### Exercise details
For the entries below, print exactly the lines between the line holding "Ti 8.331 0 6.599" and the line holding "Ti 7.932 2.098 12.805", inclusive, and nothing else.

#### Listed entries

Relaxed structures: YTi2Ir2

The outermost plane of Ir on both faces of a (100) film of YTi2Ir2 was replaced by Co, Rh or Pt. The film has 20 atoms in its cell. They relaxed, at the in-plane lattice that an earlier step gave it.

A (100) film of YTi2Ir2, about 8 Å thick (on the ordered crystal's own axes), relaxed in PBEsol:
20
Lattice="10.6558 0 0 0 4.1958 0 0 0 19.2946" pbc="T T F"
Ti 2.605 0 6.489
Ti 8.051 0 6.489
Ir 1.263 2.098 6.645
Ir 9.393 2.098 6.645
Y 5.328 2.098 6.913
Ir 4.017 0 8.486
Ir 6.639 0 8.486
Y 0 0 8.554
Ti 2.595 2.098 8.592
Ti 8.061 2.098 8.592
Ti 2.733 0 10.702
Ti 7.923 0 10.702
Y 5.328 2.098 10.741
Ir 1.311 2.098 10.808
Ir 9.345 2.098 10.808
Y 0 0 12.381
Ir 4.065 0 12.649
Ir 6.591 0 12.649
Ti 2.723 2.098 12.805
Ti 7.933 2.098 12.805

A (100) film of YTi2Ir2, about 8 Å thick (on the ordered crystal's own axes), relaxed in r2SCAN:
20
Lattice="10.6558 0 0 0 4.1958 0 0 0 19.2946" pbc="T T F"
Ti 2.61 0 6.445
Ti 8.046 0 6.445
Ir 1.266 2.098 6.604
Ir 9.39 2.098 6.604
Y 5.328 2.098 6.862
Y 0 0 8.545
Ir 4.015 0 8.47
Ir 6.641 0 8.47
Ti 2.587 2.098 8.577
Ti 8.069 2.098 8.577
Ti 2.741 0 10.718
Ti 7.915 0 10.718
Y 5.328 2.098 10.75
Ir 1.313 2.098 10.825
Ir 9.343 2.098 10.825
Y 0 0 12.433
Ir 4.062 0 12.69
Ir 6.594 0 12.69
Ti 2.718 2.098 12.85
Ti 7.938 2.098 12.85

A (100) film of YTi2Ir2, about 8 Å thick (on the ordered crystal's own axes), with Co for the outermost Ir, relaxed in PBEsol:
20
Lattice="10.6558 0 0 0 4.1958 0 0 0 19.3161" pbc="T T F"
Ti 2.324 0 6.599
Ti 8.331 0 6.599
Y 5.328 2.098 6.886
Co 1.113 2.098 6.963
Co 9.543 2.098 6.963
Ir 3.986 0 8.372
Ir 6.669 0 8.372
Ti 2.548 2.098 8.599
Ti 8.108 2.098 8.599
Y 0 0 8.786
Y 5.328 2.098 10.53
Ti 2.78 0 10.717
Ti 7.876 0 10.717
Ir 1.342 2.098 10.944
Ir 9.314 2.098 10.944
Y 0 0 12.43
Co 4.215 0 12.353
Co 6.44 0 12.353
Ti 3.004 2.098 12.717
Ti 7.652 2.098 12.717

A (100) film of YTi2Ir2, about 8 Å thick (on the ordered crystal's own axes), with Co for the outermost Ir, relaxed in r2SCAN:
20
Lattice="10.6558 0 0 0 4.1958 0 0 0 19.3161" pbc="T T F"
Ti 2.313 0 6.548
Ti 8.342 0 6.548
Y 5.328 2.098 6.84
Co 1.101 2.098 6.927
Co 9.555 2.098 6.927
Ir 3.979 0 8.347
Ir 6.677 0 8.347
Ti 2.534 2.098 8.574
Ti 8.122 2.098 8.574
Y 0 0 8.776
Y 5.328 2.098 10.54
Ti 2.794 0 10.743
Ti 7.862 0 10.743
Ir 1.349 2.098 10.97
Ir 9.307 2.098 10.97
Co 4.227 0 12.389
Co 6.428 0 12.389
Y 0 0 12.476
Ti 3.015 2.098 12.768
Ti 7.641 2.098 12.768

A (100) film of YTi2Ir2, about 8 Å thick (on the ordered crystal's own axes), with Rh for the outermost Ir, spin-polarized, relaxed in PBEsol:
20
Lattice="10.6558 0 0 0 4.1958 0 0 0 19.3161" pbc="T T F"
Ti 2.604 0 6.511
Ti 8.052 0 6.511
Rh 1.274 2.098 6.664
Rh 9.382 2.098 6.664
Y 5.328 2.098 6.905
Ir 4.007 0 8.496
Ir 6.649 0 8.496
Y 0 0 8.617
Ti 2.59 2.098 8.602
Ti 8.065 2.098 8.602
Ti 2.738 0 10.714
Ti 7.918 0 10.714
Y 5.328 2.098 10.699
Ir 1.321 2.098 10.82
Ir 9.335 2.098 10.82
Y 0 0 12.411
Rh 4.054 0 12.652
Rh 6.602 0 12.652
Ti 2.724 2.098 12.805
Ti 7.932 2.098 12.805

A (100) film of YTi2Ir2, about 8 Å thick (on the ordered crystal's own axes), with Rh for the outermost Ir, spin-polarized, relaxed in r2SCAN (doubtful):
20
Lattice="10.6558 0 0 0 4.1958 0 0 0 19.3161" pbc="T T F"
Ti 2.601 0 6.471
Ti 8.055 0 6.471
Rh 1.277 2.098 6.622
Rh 9.379 2.098 6.622
Y 5.328 2.098 6.801
Ir 4.022 0 8.497
Ir 6.633 0 8.497
Y 0 0 8.598
Ti 2.598 2.098 8.589
Ti 8.057 2.098 8.589
Ti 2.729 0 10.727
Ti 7.926 0 10.727
Y 5.328 2.098 10.718
Ir 1.306 2.098 10.819
Ir 9.35 2.098 10.819
Y 0 0 12.515
Rh 4.051 0 12.694
Rh 6.605 0 12.694
Ti 2.727 2.098 12.845
Ti 7.929 2.098 12.845

A (100) film of YTi2Ir2, about 8 Å thick (on the ordered crystal's own axes), with Pt for the outermost Ir, spin-polarized, relaxed in PBEsol:
20
Lattice="10.6558 0 0 0 4.1958 0 0 0 19.3161" pbc="T T F"
Ti 2.658 0 6.457
Ti 7.998 0 6.457
Pt 1.285 2.098 6.588
Pt 9.371 2.098 6.588
Y 5.328 2.098 6.916
Ir 3.985 0 8.507
Ir 6.671 0 8.507
Y 0 0 8.602
Ti 2.615 2.098 8.619
Ti 8.04 2.098 8.619
Ti 2.713 0 10.697
Ti 7.943 0 10.697
Y 5.328 2.098 10.714
Ir 1.343 2.098 10.809
Ir 9.313 2.098 10.809
Y 0 0 12.4
Pt 4.043 0 12.728
Pt 6.613 0 12.728
Ti 2.67 2.098 12.859
Ti 7.986 2.098 12.859

A (100) film of YTi2Ir2, about 8 Å thick (on the ordered crystal's own axes), with Pt for the outermost Ir, spin-polarized, relaxed in r2SCAN (doubtful):
20
Lattice="10.6558 0 0 0 4.1958 0 0 0 19.3161" pbc="T T F"
Ti 2.653 0 6.42
Ti 8.002 0 6.42
Pt 1.283 2.098 6.549
Pt 9.372 2.098 6.549
Y 5.328 2.098 6.799
Ir 4 0 8.507
Ir 6.656 0 8.507
Y 0 0 8.627
Ti 2.621 2.098 8.604
Ti 8.035 2.098 8.604
Ti 2.707 0 10.712
Ti 7.949 0 10.712
Y 5.328 2.098 10.689
Ir 1.328 2.098 10.809
Ir 9.328 2.098 10.809
Y 0 0 12.517
Pt 4.044 0 12.767
Pt 6.611 0 12.767
Ti 2.675 2.098 12.896
Ti 7.981 2.098 12.896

########

### Answer area
Ti 8.331 0 6.599
Y 5.328 2.098 6.886
Co 1.113 2.098 6.963
Co 9.543 2.098 6.963
Ir 3.986 0 8.372
Ir 6.669 0 8.372
Ti 2.548 2.098 8.599
Ti 8.108 2.098 8.599
Y 0 0 8.786
Y 5.328 2.098 10.53
Ti 2.78 0 10.717
Ti 7.876 0 10.717
Ir 1.342 2.098 10.944
Ir 9.314 2.098 10.944
Y 0 0 12.43
Co 4.215 0 12.353
Co 6.44 0 12.353
Ti 3.004 2.098 12.717
Ti 7.652 2.098 12.717

A (100) film of YTi2Ir2, about 8 Å thick (on the ordered crystal's own axes), with Co for the outermost Ir, relaxed in r2SCAN:
20
Lattice="10.6558 0 0 0 4.1958 0 0 0 19.3161" pbc="T T F"
Ti 2.313 0 6.548
Ti 8.342 0 6.548
Y 5.328 2.098 6.84
Co 1.101 2.098 6.927
Co 9.555 2.098 6.927
Ir 3.979 0 8.347
Ir 6.677 0 8.347
Ti 2.534 2.098 8.574
Ti 8.122 2.098 8.574
Y 0 0 8.776
Y 5.328 2.098 10.54
Ti 2.794 0 10.743
Ti 7.862 0 10.743
Ir 1.349 2.098 10.97
Ir 9.307 2.098 10.97
Co 4.227 0 12.389
Co 6.428 0 12.389
Y 0 0 12.476
Ti 3.015 2.098 12.768
Ti 7.641 2.098 12.768

A (100) film of YTi2Ir2, about 8 Å thick (on the ordered crystal's own axes), with Rh for the outermost Ir, spin-polarized, relaxed in PBEsol:
20
Lattice="10.6558 0 0 0 4.1958 0 0 0 19.3161" pbc="T T F"
Ti 2.604 0 6.511
Ti 8.052 0 6.511
Rh 1.274 2.098 6.664
Rh 9.382 2.098 6.664
Y 5.328 2.098 6.905
Ir 4.007 0 8.496
Ir 6.649 0 8.496
Y 0 0 8.617
Ti 2.59 2.098 8.602
Ti 8.065 2.098 8.602
Ti 2.738 0 10.714
Ti 7.918 0 10.714
Y 5.328 2.098 10.699
Ir 1.321 2.098 10.82
Ir 9.335 2.098 10.82
Y 0 0 12.411
Rh 4.054 0 12.652
Rh 6.602 0 12.652
Ti 2.724 2.098 12.805
Ti 7.932 2.098 12.805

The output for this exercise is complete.